Sunday, March 16, 2014

My delusions of superiority

I noticed a pattern in my life this past weekend. The pattern was this:

I have delusions of superiority.

Basically, in nearly every situation where I have some knowledge or experience, I default to the assumption that I know best; I'm right; I'm in the top category; I'm the authority who can correct others, but who is beyond the need for correction myself.

I noticed this response happening 4 times in just one weekend. Generally, when things show up like that repeatedly in a short span, I figure God wants to say something about it, so I started listening. I'll describe the incidents in order from silliest to most disturbing.



INCIDENT #1
I was in a Cuban salsa class...which is somewhat different from the linear style I typically dance. As I was learning a certain move, the guy leading the class told me I was doing the footwork wrong. But I consider myself a decent dancer. I've been told I follow well, and I've practiced extensively with the best of the best. So when this guy told me I was wrong, my automatic assumption was that if I was doing it wrong, it's only because he was leading me wrong. It was HIS fault. And I told him that.

But as the class went on, I came to realize that I was, in fact, doing the footwork incorrectly. Oops. And it wasn't until I finally humbled myself that I was able to correct it and do it right.

INCIDENT #2
That same weekend, I was at a church event where they described 4 stages of Christian maturity and told us to evaluate which stage we're in right now. As I looked at the 4 stages, my immediate reaction was, "Of course I'm in the top stage! After all, I'm Jill Grear!!! Now let me look for some evidence to support that."

As I looked for that evidence, though, the sad fact was that I found much more to suggest I was in Stage 1 (or Stage -1 if that existed) than Stage 4. Yikes. So I immediately searched for ways to explain away that negative evidence and justify why my initial categorization was correct.

It suddenly occurred to me, though...might it be more realistic to look at the evidence FIRST and use said evidence to evaluate which category I'm in...than to automatically assume I'm in the top category and then look for evidence to support that assumption? What makes me think I'm so great? After all, if anyone else approached it with the automatic assumption that they were on top, I'd consider them delusional. So what does that make me? Hmmm...

INCIDENT #3
The next day at our church service, our pastor spoke about being a hypocrite. When I heard the message, my first reaction was, "This is really good. People need to hear this and stop being hypocrites...especially _____ and ______. How can I make sure they listen to this message?"

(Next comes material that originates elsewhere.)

# Approximate values from a learned model for real and hypothetical materials

We ran ML-r²SCAN shifted to the HSE06 gap on NaMgF3 (space group Pnma) and found that its long-wavelength birefringence is 0.0011. When Y2AlInGa4O12 (space group Cm, monoclinic) is calculated with ML-r²SCAN shifted to the HSE06 gap, the long-wavelength birefringence is 0.032. When C10H8Cu2O8 (space group P21/c, monoclinic) is calculated with ML-r²SCAN+rVV10 shifted to the HSE06 gap, the long-wavelength birefringence is 0.203. When CuCoS2 (space group P63/mmc, hexagonal) is calculated with ML-r²SCAN shifted to the HSE06 gap, the long-wavelength birefringence is 0.071. When Sm11La5O24 (space group P1, triclinic) is calculated with ML-r²SCAN shifted to the HSE06 gap, the long-wavelength birefringence is 0.0027. We ran ML-r²SCAN shifted to the HSE06 gap on NaCr2AlO8 (space group P-1, triclinic) and found that its long-wavelength birefringence is 0.069. When ZrNpMnAg2BiO9 (space group R3m, rhombohedral) is calculated with ML-r²SCAN shifted to the HSE06 gap with spin–orbit coupling, the long-wavelength birefringence is 0.063. We ran ML-r²SCAN+rVV10 shifted to the HSE06 gap on CsSr2NpS5 (space group Immm, orthorhombic) and found that its long-wavelength birefringence is 0.194. When C26H22CaN4O10 (space group P-1, triclinic) is calculated with ML-r²SCAN+rVV10 shifted to the HSE06 gap, the long-wavelength birefringence is 0.42. We ran ML-r²SCAN+U shifted to the HSE06 gap on Na2ZnCoCl6 (space group P21/c, monoclinic) and found that its long-wavelength birefringence is 0.0057. When KPdSeF10 (space group P21/m, monoclinic) is calculated with ML-r²SCAN shifted to the HSE06 gap, the long-wavelength birefringence is 0.120. When CsScSe2S (space group P-1, triclinic) is calculated with ML-r²SCAN+rVV10 shifted to the HSE06 gap, the long-wavelength birefringence is 0.34. We ran ML-r²SCAN shifted to the HSE06 gap with spin–orbit coupling on KRhI4 (space group C2/m, monoclinic) and found that its long-wavelength birefringence is 0.242. When C14H6Ag2N2O10U (space group P-1, triclinic) is calculated with ML-r²SCAN+rVV10 shifted to the HSE06 gap, the long-wavelength birefringence is 0.31. When K2CaBeGe4SO14 (space group Pc, monoclinic) is calculated with ML-r²SCAN shifted to the HSE06 gap, the long-wavelength birefringence is 0.0149. We ran ML-r²SCAN+rVV10 shifted to the HSE06 gap on NaCa5In2Cl13 (space group Cm) and found that its long-wavelength birefringence is 0.0210. We ran ML-r²SCAN shifted to the HSE06 gap on Ba2Ca2H6IBr (space group P3m1, trigonal) and found that its long-wavelength birefringence is 0.0245. When LaDySc2N4 (space group P21, monoclinic) is calculated with ML-r²SCAN shifted to the HSE06 gap, the long-wavelength birefringence is 0.068. We ran ML-r²SCAN+rVV10 shifted to the HSE06 gap on SrTmO2I (space group P21/m, monoclinic) and found that its long-wavelength birefringence is 0.061. We ran ML-r²SCAN shifted to the HSE06 gap with spin–orbit coupling on RbNa2HoCd2I4Br6 (space group Cm, monoclinic) and found that its long-wavelength birefringence is 0.044. We ran ML-r²SCAN+U shifted to the HSE06 gap on LuZnS3 (space group Cc, monoclinic) and found that its long-wavelength birefringence is 0.167. We ran ML-r²SCAN shifted to the HSE06 gap on Na2CaCeS4 (space group P2/m, monoclinic) and found that its long-wavelength birefringence is 0.204. When MgMo2PtW2O12 (space group P21/c, monoclinic) is calculated with ML-r²SCAN shifted to the HSE06 gap, the long-wavelength birefringence is 0.216. When Rb3U2OBr10 (space group I4/mmm) is calculated with ML-r²SCAN+rVV10 shifted to the HSE06 gap, the long-wavelength birefringence is 0.190.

But even as I was thinking that, a voice in my head started saying, "Really, Jill??? You're not a hypocrite but everyone else is??? Didn't God tell you to make a certain phone call this weekend? And have you done it? No. Oh, yeah...and what about the fact that you go around telling people how wonderful it is to spend time in the presence of God and listen to him...when's the last time you did that? Riiiiiiiight. And how about the fact that lately you've been deliberately making your best friend look stupid...would you say that's Christlike? Not to mention...what about that thing you KNEW you shouldn't do last weekend, and yet you made excuses for yourself and did it anyway? Who needs to stop being a hypocrite???"

And it suddenly became clear that it's pretty delusional for me to go into the hypocrite judgment business...when I myself am a hypocrite who deserves to be judged.

INCIDENT #4
The fourth incident happened when a friend implied that if people have ever experienced a certain calamity, they're to blame for it because they've allowed bitterness to take root in their lives. I got REALLY offended by this...mainly because my family has experienced this calamity, and I wouldn't be surprised if I personally encountered it at some point in my life. It's bad enough to go through this calamity, but the implication that it's my own fault...that it's a consequence of my own failure...well, that was more than I could take.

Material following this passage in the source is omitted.